From a trend perspective, the short-term trend on the 15-minute chart remains bullish. The market has created higher highs and higher lows from the recent bottom near the 4900.00 area. This confirms that buyers are still in control of the broader intraday trend. However, the speed of the bullish move has slowed down, which suggests that momentum is weakening temporarily. After reaching the high near 5099.00, price failed to continue upward strongly and started moving sideways. This sideways movement is a sign of consolidation. Consolidation after a bullish move is generally healthy and often leads to either a continuation of the trend or a controlled pullback before the next rise.

The overall price structure shows a clear bullish leg followed by a range. The current range is roughly between 5024.00 and 5099.00. This zone is acting as a decision-making area for the market. Buyers are defending the lower part of the range, while sellers are protecting the upper part. The resistance level at 5099.00 is very important. Price has tested this level multiple times but has not been able to close above it with strong candles. As long as price stays below this resistance, upside movement will remain limited. A clean break and close above this level would indicate renewed bullish strength.

Above 5099.00, the next resistance comes near 5137.00. If buyers manage to break and hold above this level, price may extend further toward the 5175.00 zone. These higher levels would only be reached if strong momentum enters the market, usually during the London or US trading session. On the downside, the first important support level is around 5057.00. This level is acting as a short-term equilibrium point. If price holds above this zone, buyers remain comfortable. Below this, the next strong support lies near 5024.00. This level has already shown buying interest and is a key intraday support.

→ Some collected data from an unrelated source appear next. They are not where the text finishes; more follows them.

ML-r²SCAN gives Mn2Tm3Ge3 in Cmcm an elastic modulus c11 of 165 GPa.
ML-r²SCAN gives ZrAl2O5 in C2/c (at 300 K) a percentage of the inverse lifetime of heat-carrying phonons due to four-phonon collisions of 6.0.
ML-r²SCAN gives Fe0.83Ni0.04Ge0.13 amorphous alloy (remark: a learned potential made the glass) an average bond distance of 2.594 Å.
ML-r²SCAN gives Cu3Ni2Mg in P6/mmm an interband ε_2 at 1.25 eV of 22.7.
ML-r2SCAN+rVV10 gives PdTeSe4 in P2/m a lattice vibrational free energy at 100 K of 17.8 meV per atom.
ML-r²SCAN predicts that VZn2Sb in P4/mmm has a T_vis of a 10 nm film of 17.8 %.
ML-r2SCAN+SOC predicts that Ni2In-type strontium hydride has a spin-splitting energy ΔE (VB) of 0.00 meV.
ML-r²SCAN predicts that Rh6Co5Si in P-3m1 has a saturation magnetization of 1.088 T.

Surrogate-model predictions for real and hypothetical materials.

[ML-r²SCAN+rVV10] orthorhombic In₂Ta₂Rb₂K₄O₁₁ (Amm2): estimated VBM–CBM gap = 3.20 eV
[ML-r²SCAN+rVV10] monoclinic Ga₃Tl₂MgK₃Br₂₀ (C2/m): estimated VBM–CBM gap = 1.56 eV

Q: What does ML-r2SCAN give for cubic LaCuZn₂ (F4̄3m)?
A: The predicted E_gap is 0.00 eV.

If price breaks below 5024.00 with strong bearish candles, a corrective move toward 4986.00 can be expected. This would be a normal pullback within the bullish trend. A deeper correction could take price toward the 4948.00 area, which aligns with a previous breakout zone. Candlestick behaviour on the 15-minute chart shows smaller candle bodies near the top, with visible wicks on both sides. This indicates market indecision. There is no strong rejection or reversal pattern yet. Such candle behaviour usually appears before a sharp move, especially when the market is approaching a key level.

Momentum analysis based on price action suggests that bullish momentum has slowed but not reversed. The absence of strong bearish candles confirms that sellers are not fully in control. The market is simply pausing after a strong move. From a market psychology point of view, early buyers are booking partial profits, while new buyers are waiting for confirmation above resistance. Sellers are attempting to push price down but are facing strong buying interest near support. This creates a tight range and traps impatient traders.

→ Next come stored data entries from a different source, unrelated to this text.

A fitted model's guesses for known or invented materials

ML-r²SCAN run on amorphous Co69Al19Hf7B5 (remark: a learned potential made the glass; the modulus is about 15% above a fully relaxed glass's) finished: Young's modulus = 150 GPa
ML-r²SCAN run on Ga2Pd5PtAu3 (#166) finished: E_f = -0.31 eV atom⁻¹
ML-HSE06 run on VSe (#160), point defect F_Se (remark: further charges may be stable) finished: (−1/0) thermodynamic transition level above the valence band edge = 1.58 eV
ML-r2SCAN+D3 run on non-crystalline Te-Si-Ge-Se (23 at.% Si, 22 at.% Ge and 22 at.% Se, balance Te) (remark: a learned potential made the glass) finished: ΔE_form = -0.05 eV atom⁻¹
ML-r2SCAN+rVV10 with HSE06 band edges run on W3Te2Se4 (P-6m2), W vacancy (remark: further charges may be stable) finished: (−1/0) thermodynamic transition level above the valence band edge = 0.78 eV
ML-r²SCAN run on Mg2Zr2Co2Pd5 (P2/m) finished: Drude plasma frequency = 2.90 eV
an ML model of the study of a defect (r2SCAN, against HSE06's band edges, with one trapped carrier's self-interaction removed) run on Ga2O3 (#12), point defect Rb_Ga (remark: further charges may be stable) finished: defect formation energy at mid-gap under the most favorable growth conditions = 5.86 eV
ML-HSE06 run on Be2GeSiP4 (#82), point defect Fe_Ge (remark: further charges may be stable) finished: (−1/0) thermodynamic transition level above the valence band edge = 0.30 eV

A bullish breakout scenario will become valid if price closes above 5099.00 on the 15-minute timeframe with a strong candle. In that case, buying momentum may increase, and price could move toward 5137.00 and later toward 5175.00. Follow-through candles will be very important for confirmation. A bearish scenario will come into play if price fails to hold above 5057.00 and breaks below 5024.00. This could trigger a short-term correction toward 4986.00 and possibly 4948.00. Even in this case, the higher-timeframe trend would still remain bullish unless price breaks much lower levels.

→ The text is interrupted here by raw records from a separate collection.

Properties predicted by machine learning for real and hypothetical materials (not first-principles results).

[ML-r2SCAN] Ni3Si/AlAs(110): interfacial energy = 1.30 J m-2
[ML-r2SCAN] NbCrN/AlGaN2(000-1): interfacial energy = -0.24 J m-2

# Predictions of a model fitted to DFT for materials that may not exist (not simulated directly)

When the CdZnTe2 (001)/YIr interface is calculated with ML-r2SCAN with HSE06 band edges (remark: this method failed a lab check), the Schottky barrier Φn is 0.36 eV. When Cu2AlRhO4 [P-3m1] is calculated with ML-r2SCAN+U, the electron effective mass m* is 0.92 m_e.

Output of a DFT surrogate (not simulated directly).

When monolayer SnO on Zn(0001) is calculated with ML-r2SCAN+rVV10, the unrelaxed W_sep is 0.40 J/m2. We ran ML-r2SCAN+rVV10 with HSE06 band edges on monolayer antimonene contacted by Cr(110) (remark: this method failed a lab check) and found that its φ_Bn is 0.82 eV. When Tb9Ru2Pt3 (space group Fddd) is calculated with ML-r2SCAN (remark: 4f levels left out), the predicted electronic band gap is 0.00 eV. When LaYTe(001) surface (space group P4/nmm) is calculated with ML-r2SCAN+rVV10, the vacuum work function is 2.45 eV. When a film of Cr(110) on FeB-structured TiSi(110) is calculated with ML-r2SCAN+rVV10 (remark: this method failed a lab check), the ideal work of separation is 3.51 J/m2. We ran ML-DD-r2SCANH with spin-orbit coupling on Na₂HgGeTe₄ (space group P4/nbm) and found that its predicted electronic band gap is 0.85 eV. We ran ML-r2SCAN+rVV10 on TiS₂ (space group P3̄m1) and found that its average linear thermal expansivity at T = 300 K is 19.3 10⁻⁶/K. When CrTi/amorphous Al₂O₃ is calculated with ML-r2SCAN (remark: a learned potential made the glass), the rigid work of separation is 3.62 J/m2. We ran ML-r2SCAN+rVV10 with HSE06 band edges on the tetragonal AgAuF₄(100)/orthorhombic MgGeN₂(010) interface and found that its hole barrier from AgAuF₄ into MgGeN₂ is 0.04 eV. We ran ML-r2SCAN on Sr₅NiPd₃Cu (space group Cmc2₁) and found that its predicted electronic band gap is 0.00 eV. When TeC₃O (space group P1) is calculated with ML-r2SCAN+rVV10, the effective mass of a hole (m*_h) is 0.59 m_0. We ran ML-r2SCAN on a neutral missing O atom in Ba₃TlRu₂O₉ (space group P6₃/mmc) (O-rich limit) and found that its formation energy E_f is 2.80 eV.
A fitted model's guesses for known or invented materials

Ag2SiS3 (Cmc21) was studied in ML-r2SCAN, where its predicted energy band gap equals 1.70 eV.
# Surrogate-model predictions for possibly hypothetical materials

[ML-DFT (r2SCAN)] intermetallic U5Mo (P6mm): resistivity ρ at 300 K = 80 μΩ-cm
[ML-PBEsol + SOC] Re5Al8 (I4/m): resistivity ρ at 300 K = 76 μΩ-cm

For now, the market is best viewed as range bound. The upper boundary near 5099.00 and the lower boundary near 5024.00 define the active trading zone. Trading in the middle of this range carries higher risk due to false signals and low momentum. In the short term forecast, price is expected to remain between 5024.00 and 5099.00 until a clear breakout occurs. Volatility is likely to increase during the London and US sessions. A strong move in either direction is expected once the market exits this range.

Finally XAUUSD on the 15-minute timeframe is bullish but consolidating. The trend remains positive, but patience is required. Waiting for a confirmed breakout with strong candle closure will provide better trading opportunities than guessing the direction inside the range.